Take $K:[0,1]\times[0,1]\to [l,h] \subseteq \mathbb{R}$. For every $\tau\in [0,1]$, $K(\cdot,\tau)$ is continuous. Let $X$ be some compact subset of $[0,1]^{[0,1]}$. Does it follow that the map $$ x \mapsto \int_0^1 K(x(\tau),\tau) d\tau $$ is continuous w.r.t. the pointwise convergence topology on $X$ (assuming the integral exists for every $x\in X$)?

Answer 1

Upon further reflections, I realized ideas similar to those in my second comment lead to a counterexample assuming the continuum hypothesis. Martin's Axiom is sufficient for this purpose as well, but for simplicity I'll just work with CH. Again, I'll set $K(x, \tau) = x$. Under CH, we identify $[0, 1]$ with $\omega_1$. Let $X$ consist of all indicator functions of intervals in $\omega_1$ of the form $[0, \omega)$ for $\omega \leq \omega_1$ (or, to put it another way: $X$ consists of indicator functions of all initial segments of $\omega_1$). One can then see that $X$ is closed in $[0, 1]^{[0, 1]}$, so it is compact.
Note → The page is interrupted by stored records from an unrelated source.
* amorphous InGa₃Zn₂O₈ capped with amorphous Al₂O₃, O atom (bonded to 1 Ga at 1.90 Å, 2 Zn at 1.97 Å and 1 In at 2.20 Å; 5.8 Å into the amorphous InGa3Zn2O8 from the interface) in a stack: DFT-HSE06 (remark: one small model of the interface) q_O (IAO, ground state) -1.04 e
* CO₂* → CO* + O* on Ru(0001) precovered with 11.8 O/nm², surface cell area 1.02 nm²: optB88-vdW//rev-vdW-DF2 (remark: the same calculation in rev-vdW-DF2 missed its lab check on clean surfaces' barriers) activation barrier relative to the adsorbed reactant 1.44 eV, transition-state energy relative to the separately adsorbed products 1.47 eV, saddle-point energy with respect to the gaseous reactant 1.15 eV
* neutral He atom interacting with a neutral Ru atom in vacuum, lowest-lying state found, classical elastic scattering, repulsive part of the interaction, vs. relative kinetic energy: scalar-relativistic MP2 (remark: not checked against measurements) momentum-transfer cross section at 100 eV 1.52 Å², momentum-transfer cross section at 300 eV 0.794 Å², momentum-transfer cross section at 1000 eV 0.331 Å²
* amorphous InGaZnO4 of low density (5.53 g/cm³), O atom (neighbours Ga at 1.82 Å (which has 4 O), Ga at 1.83 Å (4 O), In at 2.10 Å (5 O)), defect-free, quenched sample 8: r2SCAN ΔSCF (remark: not checked against measurements; a learned potential made the glass) O 1s chemical shift in binding energy, referenced to the average of all O sites in the defect-free film 0.32 eV
* Sn on Se's site in free-standing monolayer SnSe (puckered): r2SCAN+rVV10 (remark: an unsure charge correction; such values missed their lab check) (2+/0) CTL above the VBM 0.13 eV, (2+/0) CTL below the CBM 1.26 eV, (+2/0) charge transition level relative to the vacuum level -4.53 eV
* freestanding (010)-oriented Hf₀.₅Zr₀.₅O₂ thin film 2 cation layers thick, cut from the ferroelectric orthorhombic Pca2_1 phase, polar axis: c, ordering: alternate Hf/Zr planes, surface substitution: O → 2 F, count on each face: 2 per 27 Å² cell: one-shot HSE06 on r2SCAN+rVV10 orbitals and geometries (remark: this method missed its lab check; it may have no barrier to the lower form; only metastable; the k-mesh can miss a band edge) IE from the bulk valence band edge (two-face mean) 10.70 eV
* the Σ3 (112)[1-10] symmetric tilt grain boundary in fcc Ir: DFT-PBEsol (remark: the same calculation in r2SCAN missed its lab check) specific grain boundary energy 1.089 J m-2
* N on O's site in amorphous In-Ga-Zn oxide (In:Ga:Zn = 2:1:1), at an O site originally bonded to Zn at 1.94 Å, In at 2.12 Å, In at 2.14 Å, In at 2.19 Å, Fermi level at the conduction band minimum, against ½N2 and ½O2: HSE06 (relaxed in HSE06) (remark: a learned potential made the glass; not checked against measurements, and a related check on crystals missed; one site in one model) E_f (q = 0) 5.09 eV, E_f (q = -1) 3.87 eV
* gas-phase formation of Ti(SiHCl₂)I₃ and HI from TiI₄ and SiH₂Cl₂ by silylation: ωB97M-V//ωB97X-D3(BJ) (remark: not checked against measurements) enthalpy change from reactants to products at 298 K 134.3 kJ/mol, Gibbs free energy of reaction at 100 °C and 1 bar 134.9 kJ/mol, Gibbs free energy of reaction at 200 °C and 1 bar 135.6 kJ/mol, Gibbs free energy of reaction at 300 °C and 1 bar 136.2 kJ/mol, Gibbs free energy of reaction at 400 °C and 1 bar 136.9 kJ/mol
* hydroxylated α-cristobalite SiO₂(101) (single silanols, 4.9 OH/nm²), reaction O-H* + AlMe2(OiPr) → O-AlMe2* + iPrOH (first ligand exchange), 1.63 nm² supercell: r2SCAN+rVV10 E_HOMO − E_vac of the slab before the reaction step -8.31 eV, energy of the slab's lowest unoccupied state relative to the vacuum level before reaction -1.59 eV, change in outward electric dipole moment per cell on forming the activated complex from the unreacted surface 0.44 e Å
* cubic lanthana, Ge incorporated on the La sublattice (Ge_La), substitutional site 8a, coordination number 6 with O ligands, mean bond length at the site 2.45 Å: DFT-r2SCAN net atomic charge of Ge from Bader analysis, defect charge state +1 2.36 e, net atomic charge of Ge from Bader analysis, defect charge state -1 1.24 e
* amorphous HfO2 with 6.7 OH per nm², reaction O-[C3H7Cl2Si]* + HfCp(NMe2)3 → O-Hf(C5H5)(NMe2)2* + [C3H7Cl2Si]NMe2* (HfCp(NMe2)3 = (cyclopentadienyl)tris(dimethylamido)hafnium) at a full inhibitor layer of trichloro(propyl)silane (bound by Si(nPr)Cl3 + H* → SiC3H7Cl2* + HCl; 2.5 per nm²), less one molecule per cell,, 1.19 nm² cell, gas at 10 Pa: transition-state theory on r2SCAN+rVV10 (remark: not checked against measurements; one patch of a glass that a learned potential made; other bonds change too; with estimated vibrations) common logarithm of the net per-site reaction rate in s⁻¹ at 150 °C, competition from other reactions ignored -19.5, common logarithm of the net per-site reaction rate in s⁻¹ at 250 °C, competition from other reactions ignored -17.1, common logarithm of the net per-site reaction rate in s⁻¹ at 350 °C, competition from other reactions ignored -15.5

Now, if $x \in X$ is the indicator function of $[0, \omega)$ for $\omega < \omega_1$, then it is supported on a countable set, so $\int_0^1 K(x(\tau), \tau) d\tau = \int_0^1 x(\tau) d\tau = 0$. The only other element of $X$ is the indicator function of the entire $[0, 1]$, so its integral is 1. But the indicator function of $[0, \omega)$ converges to the indicator function of the entire set as $\omega \rightarrow \omega_1$, showing that your map is not continuous.